Infiltration

2003 February 25

We’ve heard about Republican-fudged voter rolls in Florida and Republican-jammed Democrat phone banks elsewhere around the country during elections. Is it so far-fetched to think there might be closet Republicans (*coughliebermancough*) in the Democratic party? I certainly think so.

You may recall that Bush built a major portion of his campaign on Al Gore’s lies. How can you trust someone who claims to have invented the Internet, for example. Or claims he was the inspiration for Love Story?

Well, now the Democrats think Bush is vulnerable on veracity as well — and not just with self-aggrandizing statements like the above (the first a misquote and the second actually true) — but public policy.
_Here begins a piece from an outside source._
small imaginary one counts as real, and any under 50 cm⁻¹ is raised to that. Every site is taken to cover 0.2 nm², to match the calculated one, to ignore its neighbours and to trap each molecule that strikes it while it's empty. Desorption follows from that by detailed balance. “At once” marks a constant over kT/h, about 10¹³ s⁻¹, where this theory fails and no spread is given. A reaction's rate is how fast an unreacted site is converted for good, if that were its only reaction. A product can fall back until its by-product leaves, or until a further step uses it up, which is assumed to take a second. Only the time that a site spends unreacted is counted, so a rate can exceed that step's. The rate includes the wait for a molecule, so it can't exceed the collisions, and methods that all reach that limit may still differ on the barrier. Tunnelling, other conformers and a weakly bound molecule's free gliding are left out, so the spread isn't the whole error. These are single steps on an ideal face, and not rates of growth.", "celsius": [150, 250, 350, 450], "gas_pressure_Pa": 10, "log10_collisions_with_a_site_per_second": [4.2, 4.2, 4.1, 4.1], "the_whole_molecule": {"vibrations": "calculated", "entropy_of_adsorption_J_per_mol_K_at_250_C_and_1_bar": -168, "desorption": {"log10_prefactor_per_second_at_250_C": 16.7, "arrhenius_activation_energy_eV_at_250_C": {"r²SCAN+rVV10": 0.71, "rev-vdW-DF2": 0.59, "optB88-vdW": 0.81, "HSE06-D3(BJ)": 0.82, "ωB97M-V": 0.82}, "log10_rate_constant_per_second": {"r²SCAN+rVV10": [8.2, 9.9, 10.9, 11.7], "rev-vdW-DF2": [9.6, 11.0, 11.9, 12.5], "optB88-vdW": [7.1, 8.9, 10.2, 11.0], "HSE06-D3(BJ)": [7.0, 8.8, 10.1, 11.0], "ωB97M-V": [6.9, 8.8, 10.1, 10.9], "spread": [2.7, 2.2, 1.8, 1.6]}}, "log10_share_of_sites_taken_if_it_did_not_react": {"r²SCAN+rVV10": [-4.0, -5.7, -6.8, -7.6], "rev-vdW-DF2": [-5.4, -6.8, -7.8, -8.4], "optB88-vdW": [-2.9, -4.8, -6.0, -6.9], "HSE06-D3(BJ)": [-2.8, -4.7, -6.0, -6.9], "ωB97M-V": [-2.7, -4.7, -5.9, -6.9], "spread": [2.7, 2.1, 1.9, 1.5]}}, "reactions": [{"equation": "Mo(C₆H₆)₂ → Mo(C₆H₆)* + C₆H₆", "vibrations": "calculated", "over_its_transition_state_from_the_bound_molecule": {"log10_prefactor_per_second_at_250_C": 12.5, "arrhenius_activation_energy_eV_at_250_C": {"r²SCAN+rVV10": 2.08, "rev-vdW-DF2": 2.06, "optB88-vdW": 1.93, "HSE06-D3(BJ)": 2.0}, "log10_rate_constant_per_second": {"r²SCAN+rVV10": [-12.2, -7.5, -4.3, -2.0], "rev-vdW-DF2": [-12.0, -7.3, -4.1, -1.8], "optB88-vdW": [-10.5, -6.1, -3.1, -0.9], "HSE06-D3(BJ)": [-11.3, -6.7, -3.6, -1.4], "spread": [1.7, 1.4, 1.2, 1.1]}}, "log10_reverse_rate_constant_per_second": {"r²SCAN+rVV10": [1.7, 3.6, 4.9, 5.9], "rev-vdW-DF2": [1.5, 3.5, 4.8, 5.8], "optB88-vdW": [1.6, 3.6, 4.9, 5.9], "HSE06-D3(BJ)": [1.5, 3.5, 4.9, 5.8], "spread": [0.2, 0.1, 0.1, 0.1]}, "desorption_of_its_by_product": {"log10_prefactor_per_second_at_250_C": 15.3, "arrhenius_activation_energy_eV_at_250_C": {"r²SCAN+rVV10": 0.41, "rev-vdW-DF2": 0.34, "optB88-vdW": 0.5, "HSE06-D3(BJ)": 0.48}, "log10_rate_constant_per_second": {"r²SCAN+rVV10": [10.3, 11.3, 11.9, 12.3], "rev-vdW-DF2": [11.2, 12.0, 12.5, 12.8], "optB88-vdW": [9.2, 10.4, 11.2, 11.7], "HSE06-D3(BJ)": [9.6, 10.7, 11.4, 11.9], "spread": [2.0, 1.6, 1.3, 1.1]}}, "log10_chance_that_a_colliding_molecule_reacts_before_it_leaves": {"r²SCAN+rVV10": [-20.4, -17.4, -15.2, -13.7], "rev-vdW-DF2": [-21.6, -18.3, -16.0, -14.4], "optB88-vdW": [-17.5, -15.0, -13.3, -12.0], "HSE06-D3(BJ)": [-18.2, -15.6, -13.7, -12.4], "spread": [4.1, 3.3, 2.7, 2.4]}, "log10_rate_per_site_per_second_if_it_were_the_only_reaction": {"r²SCAN+rVV10": [-16.2, -13.2, -11.1, -9.6], "rev-vdW-DF2": [-17.4, -14.1, -11.9, -10.3], "optB88-vdW": [-13.3, -10.9, -9.1, -7.9], "HSE06-D3(BJ)": [-14.0, -11.4, -9.6, -8.3], "spread": [4.1, 3.2, 2.8, 2.4]}}, {"equation": "N–H* + Mo(C₆H₆)₂ → N–Mo(C₆H₆)(C₆H₆·H)*", "note": "An approximate top stands in for its transition state, so its rate is rough. By r²SCAN+rVV10 at 150 °C its product mostly falls back, so its rate rests on the assumed further step, and would be higher if that is quicker.", "vibrations": "calculated", "over_its_transition_state_from_the_bound_molecule": {"log10_prefactor_per_second_at_250_C": 11.7, "log10_rate_constant_per_second": {"r²SCAN+rVV10": [-8.5, -4.7, -2.0, -0.1], "rev-vdW-DF2": [-8.4, -4.6, -2.0, -0.1], "optB88-vdW": [-7.9, -4.2, -1.6, 0.2], "HSE06-D3(BJ)": [-10.2, -6.0, -3.2, -1.1], "ωB97M-V": [-13.7, -8.8, -5.5, -3.2], "spread": [5.8, 4.6, 3.9, 3.4]}}, "log10_rate_per_site_per_second_if_it_were_the_only_reaction": {"r²SCAN+rVV10": [-17.6, -16.9, -16.4, -16.1], "rev-vdW-DF2": [-18.9, -18.0, -17.3, -16.8], "optB88-vdW": [-15.4, -15.1, -14.9, -14.7], "HSE06-D3(BJ)": [-17.9, -17.2, -16.6, -16.2], "ωB97M-V": [-19.4, -18.4, -17.6, -17.1], "spread": [4.0, 3.3, 2.7, 2.4]}}]}, "notes_on_the_results": {"doubts": ["The relaxation of the free molecule ran out of steps, with a largest force of 0.07 eV/Å."]}, "run_times": ["placing of the adsorbate's starts, by geometry alone: 6 s on 4 vCPUs (Intel Xeon).", "relaxations with a learned potential, and not DFT, 2 runs (130 atoms): 1 to 48 s each on one shared H100.", "anneals by molecular dynamics, and relaxations with a learned potential, and not DFT, 4 runs (118 to 130 atoms): 36 to 68 s each on one shared H100.", "search for poses with the learned potential PET-MAD-S 1.6.0 and D3 (130 atoms): 1,251 s on 16 vCPUs (AMD EPYC).", "r²SCAN+rVV10 relaxation, with the learned potential PET-MAD choosing the steps, 15 runs (105 to 130 atoms): 33 to 181 s each on 16 vCPUs (AMD EPYC, Intel Xeon).", "r²SCAN+rVV10 single point, with a search for lower electronic states, 27 runs (105 to 130 atoms): 37 to 148 s each on 16 vCPUs (AMD EPYC, Intel Xeon).", "r²SCAN+rVV10 relaxation of a molecule in the DFT code, with the learned potential PET-MAD choosing the steps, 4 runs (12 to 25 atoms): 37 to 313 s each on 8 vCPUs (AMD EPYC, Intel Xeon).", "r²SCAN+rVV10 single point of a molecule in the DFT code, with a search for lower electronic states, 3 runs (12 to 25 atoms): 38 to 59 s each on 8 vCPUs (AMD EPYC).", "search for the step's paths with the learned potential PET-MAD and D3(BJ), 2 runs (130 atoms): 10,993 to 12,648 s each on 16 vCPUs (AMD EPYC).", "first guesses at the step's saddles with the learned potential PET-MAD and D3(BJ), 2 runs (130 atoms): 484 to 836 s each on 16 vCPUs (AMD EPYC).", "searches for saddles and their ends with a learned potential, and not DFT, 6 runs (130 atoms): 14 to 526 s each on one shared H100.", "turning groups about their bonds, with no energies, 2 runs: 3 to 4 s each on 4 vCPUs (AMD EPYC).", "checks of the proposed structures with the learned potential PET-MAD and D3(BJ), 2 runs (130 atoms): 693 to 1,710 s each on 8 vCPUs (AMD EPYC).", "r²SCAN+rVV10 search for saddles and their ends in the DFT code, with the learned potential PET-MAD choosing the steps, 3 runs (130 atoms): 3,178 to 8,534 s each on 16 vCPUs (AMD EPYC).", "r²SCAN+rVV10 search for saddles and their ends in the DFT code, with the learned potential PET-MAD choosing the steps, 4 runs (130 atoms): 313 to 867 s each on one H200.", "rev-vdW-DF2 single point of a molecule in the DFT code, with a search for lower electronic states, 3 runs (12 to 25 atoms): 20 to 42 s each on 8 vCPUs (AMD EPYC, Intel Xeon).", "optB88-vdW single point of a molecule in the DFT code, with a search for lower electronic states, 3 runs (12 to 25 atoms): 20 to 59 s each on 8 vCPUs (AMD EPYC, Intel Xeon).", "HSE06-D3(BJ) single point of a molecule in the DFT code, with a search for lower electronic states (25 atoms): 9 s on one H200.", "HSE06-D3(BJ) single point of a molecule in the DFT code, with a search for lower electronic states, 2 runs (12 atoms): 27 to 58 s each on 8 vCPUs (AMD EPYC, Intel Xeon).", "rev-vdW-DF2 single point, with a search for lower electronic states, 5 runs (105 to 130 atoms): 24 to 162 s each on 16 vCPUs (AMD EPYC, Intel Xeon).", "optB88-vdW single point, with a search for lower electronic states, 5 runs (105 to 130 atoms): 27 to 69 s each on 16 vCPUs (AMD EPYC, Intel Xeon).", "HSE06-D3(BJ) single point, with a search for lower electronic states, 5 runs (105 to 130 atoms): 12 to 20 s each on one H200.", "rev-vdW-DF2 single points on 5 structures in the DFT code, with a search for lower electronic states (130 atoms): 183 s on 16 vCPUs (AMD EPYC).", "optB88-vdW single points on 5 structures in the DFT code, with a search for lower electronic states (130 atoms): 245 s on 16 vCPUs (AMD EPYC).", "HSE06-D3(BJ) single points on 5 structures in the DFT code, with a search for lower electronic states (130 atoms): 54 s on one H200.", "ωB97M-V single point, with a search for lower electronic states, 3 runs (105 to 130 atoms): 26 to 42 s each on one H200.", "ωB97M-V single point of a molecule in the DFT code, with a search for lower electronic states (25 atoms): 25 s on one H200.", "rev-vdW-DF2 single points on 6 structures in the DFT code, with a search for lower electronic states (130 atoms): 286 s on 16 vCPUs (AMD EPYC).", "optB88-vdW single points on 6 structures in the DFT code, with a search for lower electronic states (130 atoms): 233 s on 16 vCPUs (AMD EPYC).", "HSE06-D3(BJ) single points on 6 structures in the DFT code, with a search for lower electronic states (130 atoms): 69 s on one H200.", "ωB97M-V single points on 6 structures in the DFT code, with a search for lower electronic states (130 atoms): 192 s on one H200.", "search for the lowest product with the learned potential PET-MAD and D3(BJ) (130 atoms): 582 s on 16 vCPUs (Intel Xeon).", "r²SCAN+rVV10 search near a path's top in the DFT code, with the learned potential PET-MAD choosing the steps (130 atoms): 238 s on 16 vCPUs (Intel Xeon).", "r²SCAN+rVV10 force constants by finite differences in the DFT code, 13 runs (105 to 130 atoms): 129 to 887 s each on 16 vCPUs (AMD EPYC, Intel Xeon).", "r²SCAN+rVV10 force constants by finite differences in the DFT code, 2 runs (12 to 25 atoms): 470 to 1,210 s each on 8 vCPUs (Intel Xeon).", "r²SCAN+rVV10 single point, with a search for lower electronic states, 3 runs (105 to 130 atoms): 49 to 85 s each on 32 vCPUs (AMD EPYC).", "r²SCAN+rVV10 relaxation, with the learned potential PET-MAD choosing the steps, 2 runs (105 to 130 atoms): 62 to 601 s each on 32 vCPUs (AMD EPYC, Intel Xeon).", "r²SCAN+rVV10 force constants by finite differences in the DFT code, 4 runs (130 atoms): 342 to 1,446 s each on 32 vCPUs (AMD EPYC, Intel Xeon).", "rev-vdW-DF2 single point, with a search for lower electronic states, 2 runs (130 atoms): 19 to 77 s each on 32 vCPUs (AMD EPYC, Intel Xeon).", "optB88-vdW single point, with a search for lower electronic states, 2 runs (130 atoms): 29 to 37 s each on 32 vCPUs (AMD EPYC).", "HSE06-D3(BJ) single point, with a search for lower electronic states, 2 runs (130 atoms): 14 s each on one H100.", "ωB97M-V single point, with a search for lower electronic states, 2 runs (130 atoms): 29 to 32 s each on one H100."]}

Whether or not Al Gore thinks he invented the Internet doesn’t effect people much. But when you tell people they are going to get a $4,000 tax cut and they end up with $12, that’s something quite different.

Poking at Bush on the Credibility issue seems like a great idea to me. But some people apparently don’t think so.

But, as a top Democratic pollster who declined to be named said, the strategy could easily backfire. Focus groups conducted by various Democrats have shown that the American people trust Bush and disdain highly partisan politics, especially when the country is edging toward war. Senior Democrats also risk alienating Bush, whom several Republicans described as peeved that Daschle and others are questioning his honesty. [ Washington Post ]

Oh yeah, right. People only like to be told when Democrats are lying. When Republicans are lying they prefer to be kept in the dark.